WHAT TO DO — According to the travel notes on Ravello and Napoli, which church was discovered at the top of the stairs along a cliff?

SELECTED EXCERPT —

-=-=-

Surprised at the maintenance of the towns — not as neat, as well kept, as travel brochures present. Still very picturesque.

People are friendly — usually. We greet "Townies" or not as they indicate desire to do so.

Yesterday afternoon we took the Saga tour to Ravello, which is just up the hill from Minori — along a hairpin, cliff-hugging narrow road. Houses hang on the hillsides and into the river canyon of the "Dragon". Along the river are paved walkways for house and orchard access.

Ravello was beautiful, high on the hill. Saw the Villa [Rufolo] and Basilica. After the tour Ric & I used our spare time to explore and discovered at the top of the stairs along a cliff the church of San Francesco. Beautiful mosaic stone work in the altars and walls [of the Basilica]. There is bright painted pottery everywhere along the piazza and nearby alleys. Bought nothing though. Waiting for Vietri sul Mare where it is made, later in the visit.

A word about Napoli. At the airport we cleared immigration, met our Saga rep & follower her to the van for the ride to Minori. Parking is a rather small lot which quickly changes to a narrow street between 60's style apartment buildings. Not tidy at all but peeling paint, laundry, and old notices stuck to the walls.

Taking the motor-way, a good freeway, we say very many such 60's apartment buildings, some with plenty of space between given to agriculture. Fences and greenhouses & sheds built of motley assortment of material. No HOME DEPOT here. All along the way, Mt. Vesuvius in the background. We saw it on the landing approach, flew along its western side. A broad plain flows outward studded w/ apartment buildings.

-=-=-

SUPPLIED INFORMATION —
0.3752, 0.3399, 0.9959], ["Se", 0.3749, 0.3401, 0.1182], ["Mo", 0.8756, 0.0068, 0.0567], ["Se", 0.5425, 0.6729, 0.9955], ["Se", 0.5428, 0.6752, 0.1169], ["Mo", 0.7103, 0.1733, 0.0568], ["Se", 0.3756, 0.8392, 0.9955], ["Se", 0.3784, 0.842, 0.1165], ["Mo", 0.8742, 0.5052, 0.0567], ["Se", 0.5445, 0.1761, 0.9971], ["Se", 0.5419, 0.173, 0.1176], ["Mo", 0.0418, 0.8403, 0.0563], ["Se", 0.7083, 0.5065, 0.9959], ["Se", 0.7085, 0.5069, 0.1181], ["Mo", 0.0427, 0.3405, 0.0569], ["Se", 0.7105, 0.0079, 0.9952], ["Se", 0.7093, 0.0064, 0.1177], ["O", 0.8975, 0.33, 0.8123], ["O", 0.6571, 0.2723, 0.5117], ["O", 0.0137, 0.2966, 0.5589], ["Si", 0.0399, 0.7357, 0.6504], ["O", 0.6191, 0.9657, 0.7684], ["O", 0.2999, 0.7334, 0.3965], ["O", 0.3667, 0.4301, 0.5257], ["O", 0.5864, 0.7007, 0.2868], ["O", 0.5455, 0.9337, 0.8596], ["O", 0.9836, 0.3921, 0.6452], ["Si", 0.0184, 0.4221, 0.5863], ["O", 0.4752, 0.1621, 0.7356], ["Al", 0.1305, 0.645, 0.2723], ["Si", 0.8198, 0.3455, 0.7641], ["O", 0.7327, 0.5253, 0.2691], ["Si", 0.8847, 0.5434, 0.3867], ["Al", 0.2306, 0.6467, 0.5303], ["O", 0.0094, 0.8304, 0.6887], ["Si", 0.154, 0.2496, 0.855], ["O", 0.0503, 0.1979, 0.8019], ["O", 0.759, 0.9563, 0.2817], ["O", 0.1014, 0.118, 0.712], ["O", 0.3714, 0.5985, 0.3393], ["Si", 0.3197, 0.5746, 0.7348], ["O", 0.6952, 0.1473, 0.585], ["O", 0.8052, 0.7951, 0.5472], ["O", 0.3613, 0.4711, 0.7604], ["O", 0.156, 0.1209, 0.8768], ["O", 0.5271, 0.3882, 0.4603], ["O", 0.9671, 0.0667, 0.5186], ["Al", 0.5665, 0.4442, 0.2511], ["Si", 0.1998, 0.9019, 0.5567], ["Si", 0.8715, 0.9224, 0.3045], ["O", 0.2736, 0.0601, 0.6682], ["O", 0.9301, 0.4646, 0.7315], ["O", 0.0404, 0.6452, 0.4028], ["Si", 0.0462, 0.4928, 0.6908], ["O", 0.5782, 0.6231, 0.4984], ["O", 0.1682, 0.4784, 0.7128], ["O", 0.3828, 0.0206, 0.9011], ["Al", 0.0944, 0.0085, 0.6668], ["O", 0.6033, 0.6386, 0.3796], ["O", 0.7854, 0.4666, 0.4292], ["O", 0.8608, 0.053, 0.7403], ["Al", 0.075, 0.2051, 0.3179], ["O", 0.0757, 0.8853, 0.5263], ["Si", 0.0098, 0.4078, 0.3383], ["Si", 0.3733, 0.7411, 0.3454], ["Si", 0.6855, 0.1526, 0.5234], ["Si", 0.7265, 0.0569, 0.7262], ["Al", 0.7114, 0.6869, 0.8078], ["Al", 0.9696, 0.9427, 0.552], ["O", 0.2355, 0.1277, 0.2216], ["O", 0.8605, 0.7922, 0.2764], ["O", 0.1461, 0.8191, 0.6091], ["Al", 0.3782, 0.1555, 0.616], ["O", 0.6885, 0.82, 0.8234], ["O", 0.429, 0.6563, 0.6931], ["O", 0.0977, 0.7578, 0.7807], ["O", 0.3431, 0.1597, 0.3103], ["O", 0.7606, 0.5567, 0.5202], ["Si", 0.457, 0.006, 0.8533], ["O", 0.2213, 0.7193, 0.2167], ["O", 0.2881, 0.7637, 0.3011], ["Si", 0.9723, 0.205, 0.5087], ["O", 0.8631, 0.7146, 0.8388], ["O", 0.1174, 0.4675, 0.3885], ["O", 0.0008, 0.6731, 0.2783], ["Si", 0.5471, 0.4541, 0.6306], ["Al", 0.5693, 0.6783, 0.6643], ["O", 0.2755, 0.8225, 0.5328], ["Si", 0.5123, 0.5972, 0.3322], ["Al", 0.4533, 0.8757, 0.5416], ["O", 0.4955, 0.1004, 0.6475], ["Si", 0.748, 0.6901, 0.5035], ["O", 0.5269, 0.8605, 0.3353], ["O", 0.3072, 0.6742, 0.7731], ["O", 0.8423, 0.6423, 0.3546], ["O", 0.1983, 0.2684, 0.3674], ["Si", 0.5967, 0.0419, 0.6251], ["Al", 0.1847, 0.3602, 0.4183], ["O", 0.3226, 0.9046, 0.8199], ["O", 0.5199, 0.5788, 0.6072], ["Al", 0.4595, 0.5904, 0.5493], ["Al", 0.7997, 0.7, 0.6862], ["Si", 0.3914, 0.0448, 0.6968], ["Al", 0.37, 0.8602, 0.2443], ["Si", 0.601, 0.8506, 0.2841], ["Si", 0.4478, 0.4627, 0.4742], ["O", 0.6168, 0.5447, 0.6803], ["O", 0.8116, 0.7368, 0.4506], ["O", 0.8791, 0.6408, 0.634], ["O", 0.0386, 0.2765, 0.8795], ["Al", 0.3273, 0.2963, 0.3246], ["Al", 0.7736, 0.7378, 0.3906], ["Si", 0.6625, 0.9419, 0.8229], ["O", 0.9167, 0.4692, 0.5656], ["O", 0.6941, 0.3668, 0.7788], ["O", 0.8043, 0.693, 0.7525], ["O", 0.7577, 0.2091, 0.7333], ["O", 0.7999, 0.0783, 0.8423], ["O", 0.563, 0.5481, 0.8243], ["O", 0.0373, 0.9983, 0.6099], ["Si", 0.8579, 0.655, 0.291], ["O", 0.0709, 0.2824, 0.4633], ["Al", 0.967, 0.7859, 0.7822], ["Si", 0.9298, 0.221, 0.8347], ["O", 0.5179, 0.8586, 0.2384], ["Si", 0.4201, 0.4323, 0.8069], ["O", 0.542, 0.1493, 0.8265], ["O", 0.322, 0.0534, 0.5664], ["O", 0.7336, 0.8008, 0.6701], ["O", 0.2977, 0.3796, 0.8482], ["O", 0.2157, 0.3055, 0.2784], ["O", 0.5635, 0.0069, 0.5071], ["O", 0.0969, 0.6499, 0.6778], ["Al", 0.2552, 0.7894, 0.7648], ["O", 0.3536, 0.4671, 0.4318], ["O", 0.3767, 0.0091, 0.2414], ["O", 0.3398, 0.8993, 0.7168], ["O", 0.9615, 0.2527, 0.3345], ["O", 0.0162, 0.0494, 0.2933], ["O", 0.4099, 0.3132, 0.6327], ["O", 0.8888, 0.4374, 0.3486], ["Si", 0.5372, 0.2477, 0.7846], ["Al", 0.8089, 0.5248, 0.5798], ["O", 0.1633, 0.5854, 0.4741], ["O", 0.6688, 0.0192, 0.672], ["O", 0.096, 0.4905, 0.2919], ["Si", 0.1576, 0.6138, 0.4182], ["O", 0.65, 0.4248, 0.6024], ["O", 0.4965, 0.8976, 0.6029], ["O", 0.4076, 0.7038, 0.5337], ["O", 0.8219, 0.1798, 0.4968], ["O", 0.5193, 0.5209, 0.2073], ["O", 0.4792, 0.4479, 0.3118], ["O", 0.4969, 0.2779, 0.2346], ["O", 0.4348, 0.2993, 0.7989], ["Si", 0.3675, 0.1412, 0.2528], ["Si", 0.0034, 0.0712, 0.7572], ["O", 0.9992, 0.951, 0.787], ["Al", 0.68, 0.4071, 0.4788], ["O", 0.8454, 0.89, 0.3616], ["O", 0.1685, 0.5506, 0.5813], ["H", 0.1782, 0.7188, 0.1862], ["H", 0.2185, 0.2655, 0.247], ["H", 0.1499, 0.0639, 0.2363], ["H", 0.5388, 0.6103, 0.2156], ["H", 0.8891, 0.7574, 0.8703], ["H", 0.2358, 0.8866, 0.8326], ["H", 0.2388, 0.1254, 0.8871], ["H", 0.4372, 0.0755, 0.9284]]}, "definitions": "The barrier for holes is the channel's valence edge less the insulator's, and that for electrons is the insulator's conduction edge less the channel's. By our own rule, the glass's valence edge passes over one filled level for every 20 anions, which in oxides usually puts it 0.2 to 0.7 eV under the highest, and with nitrogen can put it further. Its conduction edge passes over up to as many empty levels that are spread over fewer than ten atoms.", "run_times": ["r²SCAN and HSE06 on the channel in our DFT code, 2 runs (3 to 12 atoms): 10 to 58 s each on 16 vCPUs (AMD EPYC).", "melt, quench and vibrations of the glass with PET-MAD, 6 runs (112 atoms): 2,626 to 3,510 s each on 4 vCPUs (AMD EPYC).", "r²SCAN relaxation of the glass in our DFT code, 6 runs (112 atoms): 91 to 248 s each on 16 vCPUs (AMD EPYC, Intel Xeon).", "levels of the glass in our DFT code, once with HSE06 and twice with dielectric-dependent PBE0, 6 runs (112 atoms): 170 to 353 s each on 16 vCPUs (AMD EPYC, Intel Xeon).", "melt and quench of the film with PET-MAD, 16 runs (152 atoms): 1,633 to 2,027 s each on 4 vCPUs (AMD EPYC).", "relaxation of the sheet on the film with PET-MAD and D3, 16 runs (188 atoms): 135 to 854 s each on 4 vCPUs (AMD EPYC, Intel Xeon).", "r²SCAN+rVV10 relaxation of the stack in our DFT code, 16 runs (188 atoms): 65 to 359 s each on 16 vCPUs (AMD EPYC, Intel Xeon)."]}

-=-=-

RESPONSE TO THIS EXERCISE — The church of San Francesco.